Ingredients
- 6 slices whole wheat bread
- 4 medium yellow squash
- 1/2 cup water
- 1/2 cup carrots
- 1/2 cup sweet onion
- 1/4 teaspoon salt
- 2 tablespoon flaxseed
- 2 eggs
- 2 tablespoons butter
Preparation
- Preheat oven to 350°F.
- Process whole wheat bread in food processor until crumbled.
- Slice squash and then microwave with water for 16 minutes or until tender.
- Drain squash well in colander.
- Grate fresh carrots and chop sweet onion.
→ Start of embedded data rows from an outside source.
With DFT-r2SCAN, we obtain for Ca1 La3 S4 in Cmmm, no. 65 (remark: metallic, and in good metals electrons carry most of the heat) a B/G of 1.79, a longitudinal acoustic velocity of 5.28 km s⁻¹, a S-wave velocity VS of 2.99 km s⁻¹, a mean sound velocity vm of 3.32 km s⁻¹, a Debye temperature (ΘD) of 338 K and a glass limit of κ_lat of 0.73 W/(m·K).
With DFT-r2SCAN, we obtain for AgAu6Zn5 in Cmmm a Fermi-level DOS including spin-orbit effects of 0.23 per eV per atom.
Calculations on Al3 Ca2 Ru1 in R-3m, no. 166 with DFT-r2SCAN yield an E_f of -0.38 eV/atom.
Calculations on I4 Mg1 Ti1 in P2/m, no. 10 with DFT-HSE06 yield a calculated band gap of 2.51 eV.
Calculations on N1 O2 Sc8 in P-3m1, no. 164 with DFT-r2SCAN yield an elastic tensor component C11 of 144 GPa, an elastic tensor component C12 of 85.9 GPa, an elastic tensor component C13 of 44.5 GPa, an elastic tensor component C33 of 98.0 GPa, an elastic tensor component C44 of 48.1 GPa and an elastic tensor component C14 of -5.5 GPa.
Calculations on Ge1 Hf1 Os1 in P-62m, no. 189 with DFT-r2SCAN yield a mean net atomic charge of Hf from Bader analysis of 1.72 e, a mean net atomic charge of Os from Bader analysis of -1.09 e and a mean net atomic charge of Ge from Bader analysis of -0.64 e.
With r²SCAN+U, we obtain for BaAcMnO4 in I4mm a C_abs/V of a small sphere in water (400–700 nm) of 3.8 μm²/μm³ and a C_abs/V of a small sphere in water (700–1350 nm) of 15 μm²/μm³.
With DFT-r2SCAN, we obtain for Y3Ni4Zn7 in C2/m a R(450 nm) of 60 %, a R(550 nm) of 59 %, a R(633 nm) of 61 % and a R(650 nm) of 62 %.
With DFT-r2SCAN, we obtain for Ca1 Hf4 Rh5 in P4/mmm, no. 123 a C_abs/V of a small sphere in water (400–700 nm) of 19 μm²/μm³ and a C_abs/V of a small sphere in water (700–1350 nm) of 7.3 μm²/μm³.
Calculations on Ba1 Mg5 Zn2 in Immm, no. 71 with DFT-r2SCAN yield a C_abs/V of a small sphere in water (400–700 nm) of 17 μm²/μm³ and a C_abs/V of a small sphere in water (700–1350 nm) of 4.3 μm²/μm³.
Calculations on F7 Hf1 In3 in Cm, no. 8 with DFT-r2SCAN yield an E_above_hull of 56 meV atom⁻¹, an atomization energy per atom of 4.61 eV/atom, a volumetric mass density of 4.97 g cm⁻³ and an E_form (SOC) of -2.816 eV/atom.
With r²SCAN+U, we obtain for Ra2LaWO6 in R-3m a nearest-neighbour W–O distance of 1.99 Å, a nearest-neighbour La–O distance of 2.38 Å and a nearest-neighbour Ra–O distance of 3.07 Å.
With DFT-r2SCAN, we obtain for In6 Rh1 in P4/mmm, no. 123 an E_f of -0.14 eV/atom.
With DFT-r2SCAN, we obtain for Cu1 Gd1 Pb1 S3 in Cmcm, no. 63 a hole effective mass along [100] of 1.5 m_e, a hole eff. mass (b direction) of 1.7 m_e and a mh* (∥ c) of 6.0 m_e.
With DFT-r2SCAN, we obtain for P1 Sc1 Ti1 in P4/nmm, no. 129 an abs(CQ) for Ti of 5.74 MHz, a highest-frequency Ti NQR line of 1.23 MHz and a Vzz(P) of 0.02 ×10²¹ V/m².
With DFT-r2SCAN, we obtain for In1 Mg2 Sn2 Sr1 in P-3m1, no. 164 a mean atoms-in-molecules (AIM) basin volume for Sr of 21.8 Å3, a mean atoms-in-molecules (AIM) basin volume for Mg of 8.2 Å3, a mean atoms-in-molecules (AIM) basin volume for In of 30.4 Å3 and a mean atoms-in-molecules (AIM) basin volume for Sn of 48.0 Å3.
With DFT-r2SCAN, we obtain for Ca1 Co1 Ga2 Zn1 in P4/mmm, no. 123 an E_f of -0.26 eV/atom.
With DFT-r2SCAN, we obtain for MgGaN in P4/nmm a density of states at the Fermi level of 0.086 per eV per atom.
Calculations on Ba1 Pt4 Si12 in Im-3, no. 204 with DFT-r2SCAN yield an interband contribution to ε2 at 3 eV of 14 and an interband contribution to ε2 at 5 eV of 8.6.
Calculations on Ag1 Rb1 Te1 in Pmma, no. 51 with r²SCAN+rVV10 shifted to the HSE06 gap yield a calculated absorption onset relative to the band gap of 0.65 eV, a lowest photon energy with direct absorption coefficient α_dir ≥ 10 μm⁻¹ of 2.76 eV, a 589 nm absorption coefficient due to k-conserving transitions of 0.017 per μm and a theoretical maximum power conversion efficiency of a 0.5 μm thick solar cell from direct absorption of 8.4 %.
Calculations on SrMg2Sn2O7 in I4/mmm with DFT-r2SCAN yield an electron eff. mass (ab plane) of 0.30 m_e and a me*[001] of 0.42 m_e.
Calculations on Mg2NbMoO6 in R3 with r²SCAN+U yield an E_above_hull of 30 meV atom⁻¹ and a volumetric mass density of 4.99 g cm⁻³.
With DFT-HSE06, we obtain for C8H14ClGaN6S2 in P-1, no. 2 a calculated smallest valence-to-conduction band separation at the same k-point of 2.32 eV and a calculated SOC-corrected band gap of 2.27 eV.
With r²SCAN+rVV10 shifted to the HSE06 gap, we obtain for KHgRuBr6 in P312 a real part of the refractive index at 589 nm with the electric field perpendicular to c of 2.29 and a refractive index for 589 nm light polarised parallel to the c-axis of 2.05.
With DFT-r2SCAN, we obtain for S4 Sb1 Y5 in Immm, no. 71 a reflectance dip wavelength of 480 nm and a reflectivity at the dip wavelength of 14 %.
Calculations on Al1 Br1 Cl3 Cu1 in P1, no. 1 with r²SCAN+rVV10 shifted to the HSE06 gap yield a principal refractive index at 589 nm (32° from b) of 1.78, a n(589 nm) at 22° from the a axis of 1.79 and a principal refractive index at 589 nm (61° from b) of 1.81.
With DFT-r2SCAN, we obtain for Fe1 Hf1 Nb2 in Cmcm, no. 63 (remark: metallic, and in good metals electrons carry most of the heat) a B/G of 3.23, a longitudinal acoustic velocity of 4.64 km s⁻¹, a S-wave velocity VS of 2.17 km s⁻¹, a mean sound velocity vm of 2.44 km s⁻¹, a Debye temperature (ΘD) of 281 K and a glass limit of κ_lat of 0.75 W/(m·K).
Calculations on Al1 Cs1 F6 Rb1 in P3m1, no. 156 with DFT-r2SCAN yield an Al 3p contribution to N(EF) in states per eV per Al atom of 0.001 and a F 2p contribution to N(EF) in states per eV per F atom of 1.71.
With DFT-r2SCAN, we obtain for Mo1 Ni9 Sc2 in P4/mmm, no. 123 a L* of 85, a CIE 1976 a* coordinate of -3, a b* (CIELAB color) of 2 and a C* value in CIELAB color space of 4.
Calculations on C6H8CdN10S2 in P21/c, no. 14 with r²SCAN+rVV10 yield an elastic tensor component C46 of -2.6 GPa.
With r²SCAN shifted to the HSE06 gap + SOC, we obtain for YbHAt in P4/nmm a calculated absorption onset relative to the band gap of 0.15 eV, a lowest photon energy with direct absorption coefficient α_dir ≥ 10 μm⁻¹ of 2.25 eV, a 589 nm absorption coefficient due to k-conserving transitions of 3.1 per μm and a theoretical maximum power conversion efficiency of a 0.5 μm thick solar cell from direct absorption of 19.9 %.
With r²SCAN+rVV10, we obtain for Ac1 Cs2 S4 Y1 in P2/m, no. 10 an E_f of -2.16 eV/atom.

- Combine squash, carrots, sweet onion, salt, 1 tablespoon flaxseed and eggs. Blend well.
- Add 1/2 of the whole wheat bread crumbs. Mix in.
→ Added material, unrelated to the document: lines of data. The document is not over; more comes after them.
{"formula": "Al1 Co1 (11-20) surface", "sg": "P-6m2", "case": "6.8-Å-thick slab", "xc": "PBE", "total magnetic moment per atom [Bohr magnetons per atom]": 0.39}
{"formula": "VS", "sg": "Pnma", "xc": "SevenNet-0 (machine-learned potential)", "ΔH_f [eV per atom]": -0.92, "experimental value": "VS (phase not stated): formation enthalpy -45 kcal/mol (298 K)"}
{"formula": "Nb3 O8 Ta1", "sg": "Cmmm", "case": "neutral Nb monovacancy (site 1 of 2), relative to the pure elements, supercell of 24 atoms", "xc": "PBE", "remark": "doubtful: it includes the strain energy of another functional's geometry", "formation energy [eV]": 1.21}
{"formula": "S2 W1", "sg": "P63/mmc", "case": "nanosheet, thickness of 5 layers", "xc": "HSE06@PBE", "electron affinity [eV]": 3.77, "experimental value": "S2 W1 (R3m): electron affinity 3.62 eV (film, 1 layer, inverse photoemission with UPS)"}
{"formula": "Ca1 Cd1 Mg1 O3", "sg": "C2/m", "xc": "PBEsol", "electron effective mass [mₑ]": 0.32}
{"formula": "Zn3CdCl6Br2", "sg": "P3m1", "xc": "PBE+D3(BJ)", "m_h* (harmonic average over directions) [mₑ]": 0.899, "modulus of rigidity (Hill average) [GPa]": 10.15, "VRH-averaged elastic modulus E [GPa]": 26.48, "single-crystal elastic constant C11 [GPa]": 62.27, "single-crystal elastic constant C12 [GPa]": 29.72, "single-crystal elastic constant C13 [GPa]": 8.30}
{"formula": "S2 Se2 Sn1 Ta1", "sg": "P3m1", "case": "Cl incorporated on the Se sublattice (next to 3 Ta), doped with 5.56% chlorine", "xc": "PBE+D3(BJ)", "density of states within about 0.4 eV of the Fermi energy [states/eV per atom]": 0.233}
{"formula": "Al4 Cu1 Ru1", "sg": "I422", "case": "neutral Al monovacancy, relative to the pure elements, supercell of 24 atoms", "xc": "vdW-DF-cx", "remark": "doubtful: it includes the strain energy of another functional's geometry", "formation energy [eV]": 1.89}
{"formula": "O6 V2 Zn1", "sg": "C2", "case": "Hf incorporated on the vanadium sublattice, 1 of 8 replaced", "xc": "PBE", "length of lattice vector a [Å]": 10.35, "unit cell dimension b [Å]": 3.681, "length of lattice vector c [Å]": 6.960, "⟨d_NN⟩ (dopant site, 2-fold coordination) [Å]": 1.943, "ΔV/V (per-atom volumes) [%]": 2.879}
{"formula": "Al5P2As3", "sg": "R3m", "xc": "r2SCAN", "ΔH_f [eV per atom]": -0.67}
{"formula": "InGaN2", "sg": "Cm", "xc": "PBE", "calculated largest spacing between adjacent energy levels near the Fermi level [eV]": 0.372, "calculated occupied-unoccupied gap [eV]": 0.372, "experimental value": "In0.5Ga0.5N (alloy, wurtzite, P63mc): band gap 1.75 eV (film, 295 K, optical absorption)"}
{"formula": "Al4 As3 P1", "sg": "P-43m", "case": "neutral Al-on-P antisite, periodic cell with 64 atoms", "xc": "PBE", "net magnetic moment of the simulation cell (spin only) [μ_B]": 2, "maximum local spin moment [μ_B]": 0.183}
{"formula": "rock-salt NiO", "case": "neutral Li interstitial defect, periodic cell with 32 atoms", "xc": "PBEsol", "remark": "doubtful", "largest displacement of a host atom [Å]": 0.264}
{"formula": "MoAs2", "sg": "C2/m", "xc": "PBEsol", "volume per atom [Å³ per atom]": 16.6, "experimental value": "MoAs2 (C2): volume 16.77 Å³/atom (diffraction)"}
{"formula": "Mn1 O4 Ta1", "sg": "C2/m", "xc": "PBE", "density [g/cm^3]": 6.328, "mean nearest-neighbor separation [Å]": 1.894, "length of lattice vector a [Å]": 13.20, "unit cell dimension b [Å]": 3.858, "length of lattice vector c [Å]": 6.550, "β (conventional cell) [deg]": 109.3}
{"formula": "Br3 Cl3 Rb2 Sn1", "sg": "Fmm2", "xc": "r2SCAN+D3(BJ)-ATM", "electron effective mass [mₑ]": 0.41}
{"formula": "Ga2 Pd3 Pt3", "sg": "Fmmm", "xc": "PBE", "average distance from Pd to its 12 nearest neighbors [Å]": 2.780}
{"formula": "TeSe5", "sg": "P1", "xc": "PBEsol", "length of lattice vector a [Å]": 4.076, "unit cell dimension b [Å]": 6.631, "length of lattice vector c [Å]": 6.650}
{"formula": "Al10 Mo1 W1", "sg": "P312", "case": "Sn incorporated on the Al sublattice (site 3 of 5), 1 of 30 replaced", "xc": "PBE", "density of states within about 0.4 eV of the Fermi energy [states/eV per atom]": 0.205}
{"formula": "Pb1 Tl1", "case": "(11-20) slab, ~10 Å thick ({110} of the parent cubic lattice), outermost Pb replaced by Sn", "xc": "LDA", "density of states within about 0.2 eV of the Fermi energy [states/eV per atom]": 0.442}
{"formula": "Al3 As1 Ga3 Sb5", "sg": "P1", "case": "neutral Al monovacancy (site 3 of 3), relative to the pure elements, supercell of 24 atoms", "xc": "PBE+D3(BJ)", "remark": "doubtful: it includes the strain energy of another functional's geometry", "formation energy [eV]": 1.52}
{"formula": "Ag1 As1 Fe1 (001) surface", "sg": "P4/nmm", "case": "18.0-Å-thick slab", "xc": "PBEsol", "remark": "doubtful", "workfunction [eV]": 3.65}
{"formula": "Cd1 O3 Sn1 (001) surface", "sg": "C2/m", "case": "14.4-Å-thick slab", "xc": "PBEsol", "electron affinity [eV]": 6.47}
{"formula": "Mo1 Se4 Te4 W3", "sg": "P3m1", "case": "P incorporated on the Se sublattice (site 3 of 4), 1 of 12 replaced", "xc": "PBE+D3(BJ)", "energy of substitution [eV]": 0.91}
{"formula": "GeSi3", "sg": "P3m1", "case": "Ga substituting for Si (site 9 of 9), 11.1% Ga", "xc": "PBE", "calculated occupied-unoccupied gap [eV]": 0.000}
{"formula": "Hf1 O8 Si1 Zr2", "sg": "I-4", "case": "neutral native O interstitial, periodic cell with 24 atoms", "xc": "PBEsol", "largest displacement of a host atom [Å]": 0.432}
{"formula": "Zn2Sc3GaO8", "sg": "R-3m", "xc": "PBEsol", "remark": "doubtful: it includes the strain energy of another functional's geometry", "enthalpy of mixing ΔH_mix from the Fd-3m end members ZnGa2O4 and ZnSc2O4 [meV per atom]": 24.89}
{"formula": "cassiterite (SnO2)", "xc": "TPSS", "remark": "doubtful: it includes the strain energy of another functional's geometry", "ΔH_f [eV per atom]": -1.81, "experimental value": "formation enthalpy -576.9 kJ/mol (rutile)"}
{"formula": "Zn2SeS", "sg": "P-4m2", "xc": "Stillinger-Weber (force field)", "largest normal-mode wavenumber at the simulation cell's Brillouin-zone center [cm⁻¹]": 440.7, "enthalpy of mixing ΔH_mix from the F-43m end members ZnS and ZnSe [meV per atom]": 10.14}
{"formula": "C4 Mo2 Si1 Ti1", "sg": "P3m1", "case": "Ta incorporated on the Mo sublattice (site 4 of 4), doped with 25% tantalum", "xc": "PBEsol", "density of states within about 0.4 eV of the Fermi energy [states/eV per atom]": 0.476}
{"formula": "1T-TiSe2", "case": "nanosheet, thickness of 4 layers", "xc": "LDA", "cleavage energy E_cl [J m-2]": 0.33}
{"formula": "AlGa3N4", "case": "sheet", "xc": "PBE", "mean nearest-neighbor separation [Å]": 1.830, "distance between the outermost atomic planes [Å]": 0.000, "length of lattice vector a [Å]": 6.385, "average distance from Al to its 3 nearest neighbors [Å]": 1.808, "average distance from Ga to its 3 nearest neighbors [Å]": 1.855}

- Spray 9″ square pan with nonstick cooking spray. Pour mixture into baking pan. Set aside.
- Melt butter and then add remaining bread crumbs and remaining flaxseed to make topping. Mix well.
- Spread topping over casserole.
- Bake for 30 minutes or until topping starts to brown.
- Cool and cut into 8 servings.
Helpful hints
- Feel free to substitute zucchini for yellow squash.
- Use Vidalia® or other sweet onion.
- Flaxseed is a good source of dietary fiber and omega-3 fatty acids.